WASHINGTON — One spot in the nation’s capital is offering visitors a peek at presidential recipes including Lyndon B. Johnson’s chili, John F. Kennedy’s chowder and Dwight D. Eisenhower’s three-page guide to vegetable soup.
The National Archives opens its first exhibit Friday on the history of U.S. food and the government’s effect on the nation’s diet. “What’s Cooking Uncle Sam?” is a departure for the Archives, which more often deals with issues of presidential policies, war and peace.
Former White House executive pastry chef Roland Mesnier, who served Presidents Jimmy Carter through George W. Bush, said the government also has a critical role in setting the nation’s food agenda. Making the healthiest food more affordable would be an important step, he said.
Mesnier said he was hired at the White House because he promised first lady Rosalynn Carter he would make healthy, light desserts with lots of fresh fruit.

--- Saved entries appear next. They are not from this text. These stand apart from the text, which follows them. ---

DFT results

formula & symmetry & method & largest shear thickness coupling k2 [%] & largest clamped film e31f [C/m²] & largest harvesting figure [GPa] \\
\hline
TiAuIn & F-43m & DFT-r2SCAN & 0.1 & 0.12 & 0.06 \\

tetragonal AgMg2GaTe4 (space group I-42m), Zn_Ga defect by the study of a defect (r²SCAN+rVV10, against HSE06's band edges) => defect formation energy for a midgap Fermi level, minimized over the allowed atomic chemical potentials 0.16 eV
monoclinic Sr6Si2O (space group P21/c), P_i defect by the study of a defect (r²SCAN, against HSE06's band edges) => defect formation energy for a midgap Fermi level, minimized over the allowed atomic chemical potentials 0.23 eV, interstitial E_f at EF = Eg/2 (elemental chemical potential) -2.98 eV
monoclinic Cu2ZnSiTe3S (space group Cm), Ni_Si defect by the study of a defect (r²SCAN, against HSE06's band edges) => defect formation energy for a midgap Fermi level, minimized over the allowed atomic chemical potentials 1.08 eV, formation energy of the defect on its preferred site (Fermi level at midgap, most favourable chemical potentials) 1.08 eV
hexagonal Na3Ca3AlP4 (space group P63mc), Si_P defect by the study of a defect (r²SCAN, against HSE06's band edges, with one trapped carrier's self-interaction removed) => defect formation energy for a midgap Fermi level, minimized over the allowed atomic chemical potentials 0.80 eV
tetragonal MgBeSn2As4 (space group I-4), Mg_i defect by the study of a defect (r²SCAN+rVV10, against HSE06's band edges) => defect formation energy for a midgap Fermi level, minimized over the allowed atomic chemical potentials 1.79 eV, interstitial E_f at EF = Eg/2 (elemental chemical potential) 0.64 eV
tetragonal ZnIn2SnAs4 (space group I-42m), S_i defect by the study of a defect (r²SCAN+rVV10, against HSE06's band edges) => defect formation energy for a midgap Fermi level, minimized over the allowed atomic chemical potentials 2.26 eV, interstitial E_f at EF = Eg/2 (elemental chemical potential) 1.10 eV
monoclinic BeGeAsP (space group Cc), Ni_Ge defect by the study of a defect (r²SCAN, against HSE06's band edges) => defect formation energy for a midgap Fermi level, minimized over the allowed atomic chemical potentials 1.64 eV
zinc-blende magnesium selenide (space group F-43m), As_Mg defect by the study of a defect (r²SCAN+rVV10, against HSE06's band edges) => defect formation energy for a midgap Fermi level, minimized over the allowed atomic chemical potentials 1.40 eV
orthorhombic disilicon dinitride oxide (Si2ON2) (space group Cmc21), Se_N defect by the study of a defect (r²SCAN, against HSE06's band edges) => defect formation energy for a midgap Fermi level, minimized over the allowed atomic chemical potentials 3.50 eV
monoclinic Cu2HgSiTeS3 (space group Cm), Na_i defect by the study of a defect (r²SCAN, against HSE06's band edges) => defect formation energy for a midgap Fermi level, minimized over the allowed atomic chemical potentials 1.44 eV, interstitial E_f at EF = Eg/2 (elemental chemical potential) -0.57 eV
zinc-blende indium monoantimonide (space group F-43m), Ni_i defect by the study of a defect (r²SCAN, against HSE06's band edges) => defect formation energy for a midgap Fermi level, minimized over the allowed atomic chemical potentials 1.63 eV, interstitial E_f at EF = Eg/2 (elemental chemical potential) 1.38 eV
orthorhombic PrTeI (space group Pmmn), Na_i defect by the study of a defect (r²SCAN+rVV10, against HSE06's band edges) => defect formation energy for a midgap Fermi level, minimized over the allowed atomic chemical potentials -0.73 eV, interstitial E_f at EF = Eg/2 (elemental chemical potential) -2.00 eV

Simulation summary

DFT-r2SCAN predicts that Ca2Pb (Pnma) has a direction-averaged CLTE at 300 K (full QHA with r2SCAN) of 17.7 ppm/K and a r²SCAN percentage of the remaining modes' thermal expansion offset at 300 K by modes that stiffen with increasing volume of 5 %.

DFT-r2SCAN predicts that cubic nickel diphosphide (Pa$\bar{3}$) has a direction-averaged CLTE at 300 K (full QHA with r2SCAN) of 7.5 ppm/K and a degree of cancellation of the positive thermal expansivity contribution by negative-γ phonon modes at T = 300 K (r2SCAN meta-GGA) of 0.0 %.

DFT-r2SCAN predicts that SmNbO$_4$ (samarium niobate) (C2/c) has a direction-averaged CLTE at 300 K (full QHA with r2SCAN) of 13.3 ppm/K and a degree of cancellation of the positive thermal expansivity contribution by negative-γ phonon modes at T = 300 K (r2SCAN meta-GGA) of 0.0 %.

DFT-r2SCAN gives AuCu3-type ThSn$_3$ (Pm$\bar{3}$m) a direction-averaged CLTE at 300 K (full QHA with r2SCAN) of 19.7 ppm/K, a degree of cancellation of the positive thermal expansivity contribution by negative-γ phonon modes at T = 300 K (r2SCAN meta-GGA) of 0.0 % and a r2SCAN thermal pressure coefficient in the high-temperature limit of 3.71 MPa/K.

Some presidents, though, didn’t always follow Mesnier’s advice. The chef recalled making special desserts for President Bill Clinton, who was allergic to dairy products, chocolate and flour.
“Mr. President, I have your special cake here,” Mesnier would tell Clinton.
“Oh, no, no, I want a piece of that cake,” Clinton fired back, pointing to a chocolate slice. “I am the president of the United States, so pass it on.”
“I knew every time that he had been a bad boy because he would get a lot of pockets under his eyes,” Mesnier said.
Beyond presidential menus and Queen Elizabeth’s recipe for scones sent to Eisenhower, curators looked back at the history of farming, food processing, nutrition guidelines and the effects of military food and school lunches.
The exhibit includes the story of explorers sent around the world by the U.S. Agriculture Department in the late 1800s and early 1900s to find seeds and plants to cross-breed and help American crops survive harsh climates. It also includes the push for safeguards in the Pure Food and Drug Act of 1906 and a letter from Upton Sinclair to President Theodore Roosevelt about the meatpacking industry.
The Archives holds a broad collection of posters showing the importance of food during wartime as the government promoted victory gardens and rationing of supplies.
“Know Your Onions,” touts one poster. “Food is ammunition, don’t waste it.”
The exhibit includes more than 100 original documents and images, as well as government videos.
There is an amusing look at food marketing, including a company’s pitch for branding “Vitamin Donuts,” and many antiquated nutrition guidelines, well before the recently retired food guide pyramid and new “My Plate” guide introduced by the Obama administration.
A 1945 government poster includes “butter and fortified margarine” as one of seven basic food groups. The guide also called for eating “any other foods you want.”
“The concern was malnutrition and getting enough calories,” said curator Alice Kamps, adding that food guides show the evolution of our understanding of nutrition. “The very earliest guides didn’t emphasize fruits and vegetables because vitamins hadn’t been identified or their importance in a nutritious diet wasn’t known.”
Kamps said the time was right for such an exhibit, with high interest in food and cooking on television and restaurants driven by big names.
“We thought we could really add to the conversation the country is having,” she said.
Celebrity Chef Jose Andres advised on the project and is creating a new restaurant near the Archives to accompany the exhibit. America Eats Tavern, named for the 1930s Works Progress Administration project that documented the nation’s food traditions, promises a modern interpretation of traditional recipes. It’s scheduled to open as a pop-up restaurant on July 4.
Andres often talks about the power of food in foreign policy, national security and other realms.
“All of us are part of that discussion about food in America: chef and fast-food executive, small farmer and agribusiness, government and citizen,” Andres wrote in a book that accompanies the exhibit. “And not just America: What we do here has repercussions around the world.”
The exhibit is on view in Washington until January.